Markets don’t like Summers — not the doldrums, the man.
Add another to the long list of individuals and organizations that haven’t warmed to Larry Summers (left). The economist/college president/former Treasury secretary/alleged caveman appears to be outpacing Federal Reserve Vice Chairwoman Janet Yellen in a bid to replace Ben Bernanke as chairman.
And the news it isn’t helping ongoing efforts to stimulate the economy, with The New York Times reporting on Tuesday that some jittery analysts are betting that a Summers nomination could lead to slower economic growth, less job creation and higher interest rates.
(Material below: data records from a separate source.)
Neural-network predictions for possibly hypothetical materials:

AgCaSrF6 (space group I41/a)
functional: ML-r²SCAN
average electron effective mass: 20.7 m₀

Si24.3B6.1P3.4O66.2 glass
functional: ML-r2SCAN+rVV10
remark: a learned potential made the glass
E-modulus: 54 GPa

Cu(Rh) alloy at 450 K
functional: ML-r²SCAN
GB segregation free energy: -0.13 eV

GaInAuZr (space group Pmmm)
functional: ML-r²SCAN
formation energy per atom: -0.49 eV atom⁻¹

SnSbSe glass (atomic ratio Sn:Sb:Se = 4:13:83)
functional: ML-r2SCAN+rVV10
remark: a learned potential made the glass
ΔE_f: -0.03 eV atom⁻¹

FeSr3Sb2O9 (space group C2/m), neutral V_Sr, Sr-rich
functional: ML-r2SCAN+U
ΔE_f: 5.72 eV

Ca4HgTe5 (space group R3m), at 300 K
functional: ML-r2SCAN+rVV10
phonon thermal conductivity of the isotopically pure crystal: 1.10 W/(m·K)

Al22.3Zr7.7La5Sc3.5O61.5 glass
functional: ML-r2SCAN+rVV10
remark: a learned potential made the glass
ΔE_f: -3.46 eV atom⁻¹

Ni2In3 on Si(001), with segregated Ga
functional: ML-r²SCAN
interfacial energy: 0.77 J/m^2

HfFeRuSi (space group F-43m), (111) surface
functional: ML-r²SCAN
specific surface energy: 2.75 J/m^2

calcium orthostannate (Ca2SnO4) (space group Cmce)
functional: ML-r²SCAN
static k value: 15.0

Pd7Y4Sc2 (01-12) (space group R-3m)
functional: ML-r²SCAN
work function Φ: 3.22 eV

Mo2YCaO6 (101) (space group Pm), from the bulk band edges
functional: ML-HSE06
ionisation energy: 3.69 eV

calcium molybdate (112)/silver(001) interface
functional: ML-r2SCAN+rVV10
remark: this method failed a lab check
interfacial cleavage energy: 0.58 J/m^2

Ca2VO3 (space group P-3m1), neutral O vacancy, O-rich
functional: ML-r2SCAN+U
ΔE_f: 6.79 eV

Immm V3B4(001) on Pnnm RuAs2(101), fit 2
functional: ML-r2SCAN+rVV10 with HSE06 band edges
remark: this method failed a lab check
barrier height Φ_Bn: 0.40 eV

Bi2Na10Rb5B3O15 (space group Pm)
functional: ML-r²SCAN
estimated energy gap: 2.84 eV

Hf3Y2Ge4 (111) (space group P41212)
functional: ML-r²SCAN
specific surface energy: 1.67 J/m^2

GeSiSe3 (space group P21/c)
functional: ML-HSE06
electronic contribution to the dielectric constant: 7.00

silver sulphate (Ag2SO4) (space group Fddd), Sr_Ag, in the growth that favours it most
functional: ML-r2SCAN with HSE06 band edges
remark: further charges may be stable
defect formation energy at mid-gap: 1.28 eV

La2MgS4 (space group Fd-3m)
functional: ML-r2SCAN+rVV10
remark: without LO-TO splitting
highest phonon wavenumber at q = 0 (without LO–TO splitting): 327 cm⁻¹

AgGeVO5 (space group C2/c)
functional: ML-r²SCAN
effective mass of holes: 4.4 m₀

KCsO2H2 (space group P21/m)
functional: ML-r²SCAN
estimated energy gap: 4.35 eV

SnZn11Ca (space group C2/m)
functional: ML-r²SCAN
formation energy per atom: -0.08 eV atom⁻¹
Output of a DFT surrogate for known or invented materials (not simulated directly)

With ML-r2SCAN meta-GGA, we obtain for Sc15CoGe32 (space group Cm, No. 8) a cohesive energy including spin-orbit coupling of 4.4 eV/atom.
Calculations on CoNiSb4 (space group P2/m) with ML-r2SCAN meta-GGA yield a cohesive energy including spin-orbit coupling of 3.3 eV/atom.
With ML-r2SCAN+rVV10, we obtain for Cu3ZrTe4 (space group I-42m, No. 121) a cohesive energy including spin-orbit coupling of 3.8 eV/atom.
Calculations on Rb3AcBi2S6 (space group C2/m) with ML-r2SCAN+rVV10 yield a cohesive energy including spin-orbit coupling of 3.7 eV/atom.
Calculations on LaSc3Co6Cu3 (space group I-4m2, No. 119) with ML-r2SCAN meta-GGA yield a cohesive energy including spin-orbit coupling of 4.4 eV/atom.
Calculations on Tl2GeNb2O7 (space group C2/m, No. 12) with ML-r2SCAN+rVV10 yield a cohesive energy including spin-orbit coupling of 5.6 eV/atom.
Calculations on Sc3Hf2N4 (space group C2/m, No. 12) with ML-r2SCAN meta-GGA yield a cohesive energy including spin-orbit coupling of 6.7 eV/atom.
With ML-r2SCAN meta-GGA, we obtain for Zr6Ni5Al (space group C2/m, No. 12) a cohesive energy including spin-orbit coupling of 5.4 eV/atom.
With ML-r2SCAN+rVV10, we obtain for Zr4BiSb3 (space group Pmm2) a cohesive energy including spin-orbit coupling of 4.9 eV/atom.
Calculations on LiSr4Bi3O12 (space group Im-3m, No. 229) with ML-r2SCAN meta-GGA yield a cohesive energy including spin-orbit coupling of 4.3 eV/atom.
Calculations on Sr2FAl3P4 (space group P-4m2, No. 115) with ML-r2SCAN meta-GGA yield a cohesive energy including spin-orbit coupling of 4.3 eV/atom.
With ML-r2SCAN meta-GGA, we obtain for Au2Sb5 (space group C2/c, No. 15) a cohesive energy including spin-orbit coupling of 2.8 eV/atom.
With ML-r2SCAN meta-GGA, we obtain for V6GaRh (space group Amm2, No. 38) a cohesive energy including spin-orbit coupling of 4.8 eV/atom.
With ML-r2SCAN meta-GGA, we obtain for Hf2RhGa9 (space group I-43m) a cohesive energy including spin-orbit coupling of 3.9 eV/atom.
Calculations on Ca8As5S (space group I-4, No. 82) with ML-r2SCAN+rVV10 yield a cohesive energy including spin-orbit coupling of 4.1 eV/atom.
With ML-r2SCAN meta-GGA, we obtain for Ni4Bi3Mo2Ir5Rh10 (space group Amm2, No. 38) a cohesive energy including spin-orbit coupling of 5.0 eV/atom.
With ML-r2SCAN meta-GGA, we obtain for Mg2PtY6 (space group C2/m) a cohesive energy including spin-orbit coupling of 4.0 eV/atom.
Calculations on Y8AlSb2 (space group C2/m) with ML-r2SCAN meta-GGA yield a cohesive energy including spin-orbit coupling of 4.3 eV/atom.
Calculations on Ti3HgN2 (space group P6_3/mmc, No. 194) with ML-r2SCAN meta-GGA yield a cohesive energy including spin-orbit coupling of 5.4 eV/atom.
With ML-r2SCAN meta-GGA, we obtain for Sr4SiGeAu14 (space group P-4m2, No. 115) a cohesive energy including spin-orbit coupling of 3.8 eV/atom.
With ML-r2SCAN meta-GGA, we obtain for Ca3Mg2Al3Zn2Cu2 (space group P2) a cohesive energy including spin-orbit coupling of 2.8 eV/atom.
Calculations on Sr2Ag4SnSe3 (space group P-4m2, No. 115) with ML-r2SCAN+rVV10 yield a cohesive energy including spin-orbit coupling of 3.5 eV/atom.
With ML-r2SCAN meta-GGA, we obtain for CaSi2Se5 (space group Cmce) a cohesive energy including spin-orbit coupling of 3.9 eV/atom.
Calculations on Y6Pt2In (space group Immm) with ML-r2SCAN meta-GGA yield a cohesive energy including spin-orbit coupling of 4.9 eV/atom.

Estimates, from a fitted model

Columns: ML-estimated dielectric constant; ML-estimated highest optical phonon frequency [cm⁻¹]; ML-estimated incompressibility [GPa]
F3Ni, 6.1, 580, 38
K2CaP4O12, 5.7, 1200, 37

Approximate values from a learned model for possibly hypothetical materials:

amorphous Si0.8Sc0.2O1.16N0.5/GaN heterojunction by ML-r2SCAN with hybrid band edges (remark: a learned potential made the glass; this method failed a lab check) -> electron barrier 2.98 eV
amorphous La0.6Zr0.4O1.7/Si heterojunction by ML-r2SCAN with hybrid band edges (remark: a learned potential made the glass; this method failed a lab check) -> electron barrier 1.76 eV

FeGaO$_6$Te (space group P$\bar{3}$1c) | ML-r2SCAN+U and HSE06 | refractive index (RI) 2.1
NbO$_6$SbSr$_2$ (space group P2$_1$/c) | ML-HSE | refractive index (RI) 2.2
Li8BrCl7F48 (space group C2) | ML-r2SCAN and r2SCAN+rVV10 | refractive index (RI) 1.50
MoO$_3$ (space group Pbcn) | ML-HSE | refractive index (RI) 2.2
N$_7$NbZr$_4$ (space group C2/m) | ML-HSE06, of the electrons alone, at long wavelengths | refractive index (RI) 3.1
NiO$_6$SiY$_2$ (space group P$\bar{3}$m1) | ML-HSE | refractive index (RI) 1.9
KDyS2 (space group R-3m) | ML-HSE | refractive index (RI) 2.1
KLaTe2O8 (space group C2/m) | ML-r²SCAN | refractive index (RI) 1.7
As$_6$Mg$_3$SSi$_3$Zn (space group R3) | ML-r2SCANh, of the electrons alone, at long wavelengths | refractive index (RI) 2.8
BBeNaO$_3$ (space group P2$_1$/c) | ML-PBE0, of the electrons alone, at long wavelengths | refractive index (RI) 1.53
AlGaP$_2$S$_8$ (space group P222) | ML-r2SCAN and r2SCAN+rVV10 | refractive index (RI) 2.0
LaNbO$_6$Sr$_2$ (space group Amm2) | ML-HSE | refractive index (RI) 2.0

The unease is the product of a little information and a lot of speculation, since Summers has said little about monetary policy in recent years, according to the Times. Investors are left parsing a handful of comments in which, the paper says, “he has expressed some doubts on the benefits and concern about the consequences of the Fed’s policies.”
“People don’t know what Larry might do,” PIMCO chief Mohamed El-Erian told the paper. “There’s a lack of a lot of information on Larry’s views. We don’t have enough information to make an assessment, just some second- and thirdhand accounts.”
Yellen has long been thought the likely successor due to her qualifications, as well the fact she would be the first female fed chief in an ongoing political era of firsts.